The gross cost of pension tax relief hit £41.3 billion in 2019/20, up from £38.2 billion a year earlier, new HMRC figures published show.
Tax paid on pension incomes increased from £18.7 billion to £19.2 billion over the same period.
When tax on pension incomes is taken into account, the net cost of pension tax relief in 2019/20 was £22.1 billion, around £2.6 billion higher than the 2018/19 figure.
Over £31 billion was contributed to personal pensions in 2019/20, up from £27.9 billion in 2018/19Automatic enrolment has been the driving factor, with rising minimum contributions pushing up the average per member contribution from £3,000 in 2018/19 to £3,300 in 2019/20.
Over 42,000 taxpayers reported pension contributions exceeding the annual allowance by a total of £950 million in 2019/20, up from £820 million a year earlier.
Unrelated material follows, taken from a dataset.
| formula | space group | theory | resistivity × MFP, worst axis [×10⁻¹⁶ Ω m²] |
|---|---|---|---|
| tetragonal Ti$_6$CoRh | P4/mmm | ML-r2SCAN | 16 |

Over 8,500 lifetime allowance charges were reported by pension schemes in 2019/20, with a total value of £342 million, a 21% increase from £283 million in 2018/19.
Tom Selby, head of retirement policy at AJ Bell, comments: “While a previous Chancellor once described the cost of pension tax relief as ‘eye-watering’, the main driver of this has been the success of automatic enrolment.
“Millions of people have been brought into pension saving as a result of the reforms, many for the first time.
“The fact the cost of pension tax relief is edging up simply reflects the success of auto-enrolment and represents an investment in the future for millions of people.
“This is good news for those individuals and, over the long-term, should be good news for the Treasury too as it will reduce the likelihood of people falling back on the state in old age.
“While rumours of radical pension tax relief reform are always likely to swirl – particularly ahead of a Budget when the public finances are severely strained – it acts as a vital incentive to encourage people to plan for the future and automatically bolsters the value of millions of retirement pots.
“Historically pensions have all-too-often been seen as a honeypot for Chancellors looking to boost their short-term balance sheet.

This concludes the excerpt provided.